OAKLAND (CBS SF) — You pay your trash bill every month. But do you know where that money goes?

In Oakland, a third of the tab goes directly to the city, not the trash company.

And that’s leading to a lawsuit.

According to a just-released Alameda County Civil Grand Jury Final Report, a third of what Oaklanders pay on their monthly garbage bills winds up going straight to city hall.

It’s called a franchise fee. And in this case the garbage company pays the city $30 million a year in return for having an exclusive monopoly on service in the city.

Oakland resident Rich Lundy said, “It’s typical of the leadership in Oakland.”

Other cities have similar franchise fees. Alameda for example has a 10 percent fee, San Jose has a 20 percent fee, but only for commercial garbage.

Why is Oakland’s so high?

Oakland City Councilman Noel Gallo said, “We needed it to raise money and that was an avenue of doing it. The $30 million plus goes to public works … fixing potholes, picking up illegal trash.”
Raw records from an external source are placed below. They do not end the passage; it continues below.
Simulation summary

At the PBEsol level, the (10-11) surface of Au3In3Sn in R-3 (13.1 Å film) shows an electron work function of 4.17 eV.
At the r²SCAN level, the (001) surface of Pt2Cu in Cmcm (9.7 Å film) shows an electron work function of 5.41 eV.
According to HSE06, a (110) slab of CaMgYZn in No. 99 (5.0 Å thick film) has an electron work function of 3.02 eV.
At the r²SCAN level, the (110) surface of Y3RhPd2InSn2 in Amm2 (3.6 Å film) shows an electron work function of 3.30 eV.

Simulation summary

Task: estimate the BEEF-vdW result for Ti2SiAsTe2 (P-4m2).
Answer: bulk modulus 41 GPa

Q: What does DFT-LDA give for aluminum phosphate (AlPO4) (P21)?
A: The formation energy from the elements is -2.85 eV/atom.
When AlPO4 (phase not stated) is measured, the formation enthalpy is -1733.8 kJ/mol (single crystal, 298 K).

Q: What does HSE06 hybrid DFT give for K2Ag2TiSe4 (C222)?
A: The computed lowest direct bandgap is 2.476 eV and the median energy of optical transitions is 5.872 eV.

Task: estimate the BLYP result for PdPtNi6 (P-6m2) (spins ferromagnetic).
Answer: total magnetic moment per atom 0.58 μ_B/atom

Task: estimate the SOGGA result for ordered PbHgS0.5Te1.5 (C2/m).
Answer: computed electronic band gap 0.00 eV

Task: estimate the WC result for Mg2Pd5Ag3Au2 (Cm).
Answer: D(E) averaged from about 0.4 eV below to about 0.4 eV above EF 0.361 states/eV per atom

Task: estimate the DFT (PBEsol) result for CsK2MnO4 (I-42m).
Answer: total magnetic moment per atom 0.25 μ_B/atom

Task: estimate the SevenNet-0+D3(BJ) (machine-learned potential) result for HfZrN2O (I4mm).
Answer: arithmetic mean of the Voigt and Reuss shear moduli 24.56 GPa, Young's modulus E in the Hill approximation 69.41 GPa, C11 142.2 GPa, C12 112.1 GPa, C13 123.4 GPa and C33 246.8 GPa

Q: What does r2SCAN meta-GGA give for Hf6Sn2As (P-62m)?
A: The bulk modulus is 132 GPa.

Q: What does SevenNet-l3i5+D3(BJ) (machine-learned potential) give for β-indium monoselenide (P63/mmc) (under biaxial strain of -1% in the (0001) plane) (remark: without LO-TO splitting)?
A: The highest-frequency Γ mode without LO–TO splitting is 216 cm-1.
Measurements on unstrained InSe (P63/mmc) find a highest zone-centre phonon of 226.7 cm⁻¹ (single crystal, Raman).

Q: What does r2SCAN meta-GGA give for Hf3O5 (C2/c)?
A: The mean distance d_avg of the 6 nearest atoms from the Hf site is 2.144 Å.

Task: estimate the r2SCAN meta-GGA result for Ta2SnSe4 (Imm2) (under biaxial strain of +1.2% in the (100) plane).
Answer: V/N 24.5 Å^3/atom

Task: estimate the MN12-L result for bismuth oxide (Bi2O3) (P-421c).
Answer: effective mass of electrons 0.35 mₑ

Q: What does vdW-DF3-opt2 give for TiV2W (Immm)?
A: The D(E) averaged from about 0.2 eV below to about 0.2 eV above EF is 1.378 states/eV per atom and the average Fermi velocity is 3.091 10⁵ m/s.

Q: What does HSE06 hybrid DFT give for Sn4GaS8 (F-43m)?
A: The V/N is 23.6 Å^3/atom.

Q: What does DFT-LDA give for SnReTe4 (C2/m)?
A: The total magnetic moment per atom is 0.08 μ_B/atom.

Task: estimate the DFT (PBEsol) result for Co2PtPd (P4/nmm) (remark: doubtful).
Answer: MAE per atom (> 0 for easy axis) -0.177 meV atom⁻¹ and volumetric magnetocrystalline anisotropy Kmc (positive for easy axis, negative for easy plane) -2.228 MJ/m³

Task: estimate the r2SCAN meta-GGA result for TaNbC2 (Cm) (on the lattice of TaNbN2).
Answer: D(E) averaged from about 0.2 eV below to about 0.2 eV above EF 0.593 states/eV per atom

Q: What does DFT (PBEsol) give for Hf8Cr (I4/mmm)?
A: The formation energy from the elements is 0.17 eV/atom.

Q: What does PET-OMat-S (machine-learned potential) give for NaInMoF6 (P312) (on the lattice of NaInTiF6)?
A: The C44 is 10.97 GPa, the ν (Hill average) is 0.340, the longitudinal sound velocity vl (polycrystalline) is 3.308 km s⁻¹, the shear sound speed (polycrystalline) is 1.630 km s⁻¹ and the θD from the mean sound velocity is 207.6 K.

Task: estimate the MACE-MPA-0 (machine-learned potential) result for PuCo2Si2 (Fmmm) (+0.75% axial strain in the [100] direction).
Answer: energy relative to the unstrained structure 0.412 meV atom⁻¹ and uniaxial stress (tension positive) 1.163 GPa

Task: estimate the r2SCAN meta-GGA result for Pt4NiAg (P4/mmm) (antiferromagnetic order between adjacent (001) planes).
Answer: D(E) averaged from about 0.4 eV below to about 0.4 eV above EF 0.891 states/eV per atom, largest atomic spin magnetic moment 1.040 Bohr magnetons and total energy relative to the FM-initialised calculation -4.95 meV per Ni atom

Task: estimate the PET-OMat-S (machine-learned potential) result for Fe2Co3Pt2Ni (Amm2).
Answer: V/N 12.4 Å^3/atom

Q: What does r2SCAN meta-GGA give for ZrTaNb6 (Amm2) (sheared by +2.4% between the [001] and [010] axes)?
A: The D(E) averaged from about 0.2 eV below to about 0.2 eV above EF is 1.429 states/eV per atom, the energy relative to the unstrained structure is 0.735 meV atom⁻¹ and the shearing stress is 0.527 GPa.

Q: What does r2SCAN meta-GGA give for Ta8Mg (I4/mmm)?
A: The calculated density is 14.86 g/cc, the average nearest-neighbour interatomic distance is 2.843 Å, the a is 9.813 Å, the unit-cell parameter c is 3.416 Å and the mean distance d_avg of the 14 nearest atoms from the Mg site is 3.089 Å.

Task: estimate the DFT (PBEsol) result for ordered Rb1.5K0.5HgPb (Pm).
Answer: calculated density 5.691 g/cc, average nearest-neighbour interatomic distance 3.325 Å, a 6.956 Å, b 6.834 Å, unit-cell parameter c 7.109 Å and β angle of the conventional unit cell 106.4 deg

Task: estimate the r2SCAN meta-GGA result for ordered Sn0.5Si3.5Ge3C (R3m) ((0001) biaxial strain, ε∥ = +1.6%, ε⊥ = 0).
Answer: computed electronic band gap 0.00 eV

Task: estimate the r2SCAN meta-GGA result for LiCr2IO6 (R3).
Answer: largest atomic spin magnetic moment 2.767 Bohr magnetons

Task: estimate the HSE12 result for Ti4CoAg3 (P4/mmm).
Answer: D(E) averaged from about 0.2 eV below to about 0.2 eV above EF 0.339 states/eV per atom, DOS spin polarization near EF 9.99 % and largest atomic spin magnetic moment 1.803 Bohr magnetons

Task: estimate the DFT-LDA result for Sr3GeO (Pnma) (at 2 GPa).
Answer: V/N 23.5 Å^3/atom
In experiments on Sr3GeO (Pnma) at ambient pressure, the volume is 25.73 Å³/atom (diffraction).

Q: What does DFT (PBEsol) give for Pt5NiSb (P4/mmm)?
A: The D(E) averaged from about 0.4 eV below to about 0.4 eV above EF is 1.065 states/eV per atom, the largest atomic spin magnetic moment is 0.625 Bohr magnetons and the orbital moment m_orb of the most strongly magnetic element is -0.013 Bohr magnetons.

Task: estimate the r2SCAN+rVV10 result for Hf3Pt5 (Pbam) (remark: doubtful: the average over energy may be far from the value at the Fermi level itself, and can even change the other way).
Answer: D(E) averaged from about 0.4 eV below to about 0.4 eV above EF 0.444 states/eV per atom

For years no one seemed to care, but when the latest garbage contract kicked in and with it a rocket rise in rates, people started to scream.

And the rates really went up for landlords like Robert Zolly whose rates on this 31 unit apartment building went up $9,900 in a year.

Landlord Robert Zolly said, “It went from June of 2015, where I was paying $736 to today I’m paying $1,566 per month for even less service.”

Zolly said that when new tenants come in it will unfortunately get passed on to them, because somebody has got to pay it.

Zolly and other landlords have filed a suit challenging the fee.

Landlord and attorney Andrew Zacks, said “The contract in fact is a disguised tax.”

Gallo said, “Some have been sued and stopped it, but Oakland continues to do it. The argument I’ve been given has been wait until someone sues us.”

And now someone has sued.

The civil grand jury report also faulted the city for not following its own contract guidelines in awarding the garbage contract.

And, for setting the $1.5 billion deal behind closed doors.